**Task prompt:**
Based on the text on the Chronos Project, what length is the TV production titled 'Chronos Fragmented'?

**Passage provided:**
════

The Chronos Project
Malcolm LeGrice, London 1995
Chronos, the Titan who came to rule the Universe, is Time -not the clock-tyrant measuring every quartz-accurate second as commodity - but the one-way flowing medium in which eventscome into being, mature and decay. It is the separator of moments and the reminder of mortality. We sense it indirectly through the rhythms of our bodies, the rotation of sun and moon and the ever quickening cycle of the seasons. The passage of Chronos is cursed in the unrelenting process of ageing but celebrated through music, dance and song.
We deny and at the same time confirm Chronos through memory - we resist it through making images - but these also fade, shatter and decay. The fear of loss and the desire to hold - make permanent, are latent in every image - every representation. In ecstasy, presence, sensual experience, colour, pitch, tone, Chronos seems to be ignored or at least forgotten but returns in the trace, representation and symbol.
I have just completed a TV production (Arts Council - Channel Four commission) titled 'Chronos Fragmented'. This is a one-hour programme intended for a normal 'linear' transmission. However, the programme is just one outcome from a much broader project which already has some alternative versions and is expected to remain 'open-ended' related to developing technologies like CD-ROM.
In the same way in which the project has no prospect of a completion, it is also impossible to define a clear origin to the work.
Of course, the most important issues remain the aesthetic, philosophical and theoretical questions which are raised by the work. These are difficult to approach directly, especially by the artist who has made the work. Choosing to start from questions of technology is partly because this offers a simpler approach to some of the artistic questions but also because the artistic choices and opportunities in this project are fundamentally tied-in with technological matters. I have always contended that form (or language), content and technology are not separable.
Two major technological shifts in my work are crucial to the development of the Chronos project.
One is the increasing involvement with computers applied at a variety of levels from the mere technical control of editing to the synthesis of image and sound and selection of sequences in the editing process. Though I made a computer generated film and some other computer art pieces in the late 1960's, the first serious work I did with this was incorporated as three of the sections in "Sketches for a Sensual Philosophy", all of which involved writing programmes to generate or manipulate picture and sound directly on the computer (an Atari ST) in 'real-time', subsequently recorded to video for the programme.

════

**Raw data:**
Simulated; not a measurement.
{"formula": "Y3AgSnS7", "space_group": "P6_3", "property": "Bader charges", "method": {"name": "r²SCAN, with Bader's analysis of the density", "program": "our DFT code", "known_error": "In our tests on over 100 crystals, our DFT code's and VASP's mean charges of an element differed by 0.01 e in the median, and by about 0.3 e at most, in perchlorates, where our DFT code's match a calculation with all the electrons."}, "notes": ["Sites are numbered by element in the order of the structure's list, and are given only where an element's atoms differ by 0.05 e or more.", "A Bader charge is not an oxidation state: in a salt it's usually smaller, and in an alloy it also counts how the atoms share the space.", "Our own script averages the atoms' charges, and gives any maximum of the density on a bond between two like atoms of a non-metal or metalloid to those atoms.", "The values leave out spin–orbit coupling.", "The remaining notes are on the crystal's structure and ground state.", "r²SCAN puts Cu's and Ag's filled d levels too high, so such a compound's gap is typically 0.6 to 1.1 eV too narrow, and can close."], "structure": {"cell": {"a": 9.785, "c": 6.264}, "sites": [["Ag", "2a", 0, 0, 0], ["Y", "6c", 0.1535, 0.3628, 0.2445], ["Sn", "2b", "1/3", "2/3", 0.806], ["S", "2b", "1/3", "2/3", 0.4247], ["S", "6c", 0.0847, 0.5626, -0.0108], ["S", "6c", 0.1223, 0.2717, 0.661]], "relaxed_in": "r²SCAN", "starting_structure": "a guess, made by putting other elements into another crystal's structure, and relaxing or resizing it with learned potentials"}, "values": {"mean_charges_e": {"Ag": 0.31, "Y": 2.06, "Sn": 1.62, "S": -1.16}, "charges_of_unlike_sites_e": {"S1": -1.11, "S2": -1.1, "S3": -1.23}, "mean_basin_volumes_Å3": {"Ag": 17.5, "Y": 14.9, "Sn": 16.0, "S": 25.9}}, "ground_state": {"method": "r²SCAN", "program": "our DFT code", "energy_above_hull_meV_per_atom": 41, "magnetic_order": "none"}, "run_times": {"this_property": ["Our DFT code, r²SCAN single point with Bader charges (24 atoms, 96 k-points): 16 s on 16 vCPUs (AMD EPYC)."]}}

════

**Response below:**
It is a one-hour programme.